Join us this Saturday 23rd November for an afternoon of talks and a short film to discover more about the story of Trajan’s Column and its legacy. We are delighted to welcome Dr Ernest Oberlander-Târnoveanu, Director of Romania’s National History Museum. Talks will be given by Dr Oberlander-Tarnoveanu and Geoffrey Marsh, Director of Theatre and Performance. There will be a special screening of a short film on the history of the column narrated by Dan Snow.
1900 years ago the Roman Emperor Trajan dedicated this monumental column at the heart of Rome, where it still stands in commemoration of the Emperor’s conquest of the land of Dacia, known today as Romania. Trajan’s Column, is a culturally significant monument for Romanian history and identity and in 1873, the V&A’s Cast Courts were purposely built to host an impressive plaster cast of the column. This is a unique opportunity to commemorate both these events and discover more about the story behind this extraordinary V&A object.
The carvings which wind up the exterior of the column record Trajan’s campaigns in the early 2nd century against the Dacians of the Danube, and offer the first ever pictorial record of the inhabitants of Romania. The frieze covers nearly 300 square metres and features 2500 figures associated with the historic battle, including soldiers, sailors, priests, statesmen, the Dacian King Decebalus and the Roman Emperor Trajan himself.
Trajan’s Column is a tremendous feat of engineering, standing at 35 metres high it is designed with a viewing platform on top and houses the oldest example of a complete spiral staircase.
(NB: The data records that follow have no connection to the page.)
First-principles data

HSE06 on r²SCAN geometries run on Ge in P63/mmc, slip by 1/3[2-1-10] on (0001), shuffle-set slip (remark: not checked against measurements; the cell has little or no gap) finished: unstable stacking fault energy (relaxed only along the normal) = 1608 mJ/m²
DFT (r2SCAN) run on Si in Fd-3m, slip by 1/2[1-10] on (111), on the shuffle plane, hole density nh = 2×10²⁰ /cm³ (free carriers) (remark: not checked against measurements) finished: unstable stacking fault energy (also relaxed sideways) = 1751 mJ/m², fraction of the slip at the energy's maximum (also relaxed sideways) = 0.5
LDA on r²SCAN geometries run on FeAl in Pm-3m, slip by [001] on (110) (remark: not checked against measurements; the true top may lie between two points) finished: unstable stacking fault energy (also relaxed sideways) = 882 mJ/m²
LDA on r²SCAN geometries run on BeO in P63mc, slip by 1/3[-12-10] on (10-10), between atomic planes 1.55 Å apart (remark: not checked against measurements) finished: unstable stacking fault energy (relaxed only along the normal) = 2733 mJ/m²
LDA on r²SCAN geometries run on SiC in P63mc, slip by 1/3[1-100] on (0001), 6H, glide set, n-type, free-electron concentration 2×10²⁰ cm⁻³ (remark: not checked against measurements) finished: unstable stacking fault energy (relaxed only along the normal) = 3052 mJ/m², fault energy after the whole slip (relaxed only along the normal) = -8.7 mJ/m²
HSE06 on r²SCAN geometries run on ZnSe in F-43m, slip by 1/2[1-10] on (111), shuffle set, 2% biaxial compressive strain in the slip plane (remark: not checked against measurements) finished: unstable stacking fault energy (relaxed only along the normal) = 801 mJ/m²
LDA on r²SCAN geometries run on AlN in F-43m, slip by 1/2[1-10] on (111), slip between the closely spaced atomic planes (glide set) (remark: not checked against measurements) finished: unstable stacking fault energy (also relaxed sideways) = 2295 mJ/m²
DFT (r2SCAN) run on AlSb in F-43m, slip by 1/2[1-10] on (111), shuffle-set slip, in-plane biaxial strain of +2% (positive = tensile) (remark: not checked against measurements) finished: unstable stacking fault energy (relaxed only along the normal) = 1053 mJ/m², fraction of the slip at the energy's maximum (relaxed only along the normal) = 0.5, greatest restoring stress (relaxed only along the normal) = 8.05 GPa
LDA on r²SCAN geometries run on WSi2 in I4/mmm, slip by [100] on (011), interplanar spacing at the slip plane 1.00 Å, 3% tensile strain normal to the slip plane, work against the constant normal stress included (remark: not checked against measurements) finished: unstable stacking fault energy (relaxed only along the normal) = 1585 mJ/m²
DFT (r2SCAN) run on NiSi2 in Fm-3m, slip by [100] on (001), interplanar spacing at the slip plane 1.39 Å, 3% tensile strain normal to the slip plane, work against the constant normal stress included (remark: not checked against measurements) finished: unstable stacking fault energy (also relaxed sideways) = 1507 mJ/m², fraction of the slip at the energy's maximum (also relaxed sideways) = 0.38
PBEsol on r²SCAN geometries run on HfN in Fm-3m, slip by 1/2[1-10] on (111) (remark: not checked against measurements) finished: unstable stacking fault energy (also relaxed sideways) = 1562 mJ/m²
DFT (r2SCAN) run on RuAl in Pm-3m, slip by [001] on (110), normal strain of −3% across the plane (negative = compressive), σ⊥ held at the resulting value and its work included (remark: not checked against measurements; this method probably overstates the magnetism; the true top may lie between two points) finished: unstable stacking fault energy (also relaxed sideways) = 1247 mJ/m², fraction of the slip at the energy's maximum (also relaxed sideways) = 0.3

Nearly 1000 tons of quarried stone were transported 200 miles to make up the 29 vast blocks of marble that construct it. The blocks were so accurately cut that their un-mortared joints have withstood not only time but earthquakes that over the centuries have damaged buildings all around it.
In the early 1860s, Napoleon III ordered a mould to be made of the surviving column, one of the three resulting plaster casts was purchased by the Victoria and Albert Museum in 1864. Too tall to stand in the gallery, the cast has been displayed in two separate sections since the opening of the Cast Courts, providing the opportunity to see much of the detail of the reliefs not clearly visible on the original.
A spectacular son-et-lumiere presentation on Trajan’s Column will take place in the Cast Courts the evening of the 6 December 2013 and 17 January 2014, admission free.